A three-judge panel of the 4th U.S. Circuit Court of Appeals unanimously upheld the convictions of Abukar Osman Beyle and Shani Nurani Shiekh Abrar, who each received 21 life sentences.

Federal prosecutors declined to comment. Defense attorneys did not immediately respond to messages from The Associated Press.

Beyle and Abrar were among 19 men who boarded the 58-foot Quest in hopes of holding the Americans for ransom. The plan fell apart after the U.S. Navy intervened, determined to keep the sailboat in international waters and prevent it from reaching Somali territorial waters.

A pirate first fired a rocket-propelled grenade toward a Navy destroyer and missed. That was followed by a hail of bullets and the shootings of the Americans: yacht owners Jean and Scott Adam of Marina del Rey, California and their friends, Bob Riggle and Phyllis Macay of Seattle. Four pirates also died.

Beyle and Abrar were each convicted on 26 counts. Abrar sought dismissal of the entire indictment, while Beyle challenged only his murder and firearms convictions — not the piracy counts.

In his appeal, Abrar argued that he was improperly prevented from presenting evidence that he was invited aboard the pirates' vessel to do mechanical work before being forced to join in the attempted abduction of the Americans. He claimed he was improperly prevented from producing witnesses who could corroborate his story.

"Significantly, we do not even know whether the witnesses proffered by Abrar actually exist," appeals court Judge J. Harvie Wilkinson III wrote. He noted that Abrar's own investigators traveled to Somalia "but failed to obtain the cooperation of any witnesses."

Wilkinson said the trial judge also instructed the jury on Abrar's duress defense, despite the lack of evidence and over the objections of prosecutors.
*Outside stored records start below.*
Calculated properties

| Formula | Symmetry | Theory | Absorption of a small sphere in water (400 to 700 nm) [μm²/μm³] | Absorption of a small sphere in water (700 to 1350 nm) [μm²/μm³] |
|---|---|---|---|---|
| Zr2Pt2Zn15 | R-3m | r²SCAN | 15 | 4.9 |
| Sc5Ru4Al | P4/mmm | r²SCAN | 13 | 9.8 |
| orthorhombic AuAgHf2 | Pmma | r²SCAN | 10 | 4.4 |
| rhombohedral ZrKS2 | R-3m | r²SCAN | 5.5 | 23 |
| tetragonal NbTiSi2P2 | P4mm | r²SCAN | 6.8 | 4.8 |
| trigonal MgTl2Cs3Br9 | P-3m1 | r2SCAN+rVV10 | 7.0 | 7.4 |
| tetragonal GaZn2Nb | P4/mmm | r²SCAN | 11 | 8.2 |
| La8As4PS3 | R-3m | r2SCAN+rVV10 | 9.7 | 17 |
| rhombohedral Sc8As3SeS4 | R-3m | r²SCAN | 16 | 21 |
| LiSr3Cd | Cmcm | r²SCAN | 53 | 7.8 |
| tetragonal USbAs | P4/nmm | r²SCAN | 15 | 4.7 |
| ZrIr3 | P63/mmc | r²SCAN | 9.2 | 4.7 |
| orthorhombic V3Ag2TeS6 | Amm2 | r²SCAN | 12 | 2.6 |
| trigonal Ga2Cu2YLa | P-3m1 | r²SCAN | 24 | 6.7 |
| tetragonal SnPd9Ta2 | P4/mmm | r²SCAN | 9.4 | 2.7 |
| orthorhombic Mo5Nb3 | Imm2 | r²SCAN | 11 | 3.6 |
| rhombohedral GaPd6Ba2Sb | R-3m | r²SCAN | 20 | 5.6 |
| orthorhombic Ti2S | Pnma | r²SCAN | 14 | 4.2 |
| Mo3CrGa2C2 | P3m1 | r²SCAN | 12 | 4.3 |
| orthorhombic InAg3Y2 | Fmmm | r²SCAN | 28 | 6.0 |
| RhPt3Ge4 | Pm | r²SCAN | 11 | 4.6 |
| PtAuGe3 | C2/m | r²SCAN | 13 | 4.0 |
| tetragonal AlPt2ScCa | I-4m2 | r²SCAN | 21 | 8.0 |
| monoclinic Zr4CSe5 | C2/m | r²SCAN | 15 | 5.1 |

"Despite the opportunities afforded to Abrar, the weight of the evidence against him was simply overwhelming — and virtually uncontroverted," the judge wrote.

The court also found no merit in Beyle's claim that the U.S. lacked jurisdiction because the killings occurred within a 200-mile zone that Somalia claims as territorial waters. The court said international law imposes a 12-mile limit on territorial waters, although some economic rights do extend out to 200 miles.

"Any allocation of economic rights, however, is a far cry from conferring on a nation the exclusive authority endemic to sovereignty to define and punish criminal violations," Wilkinson wrote.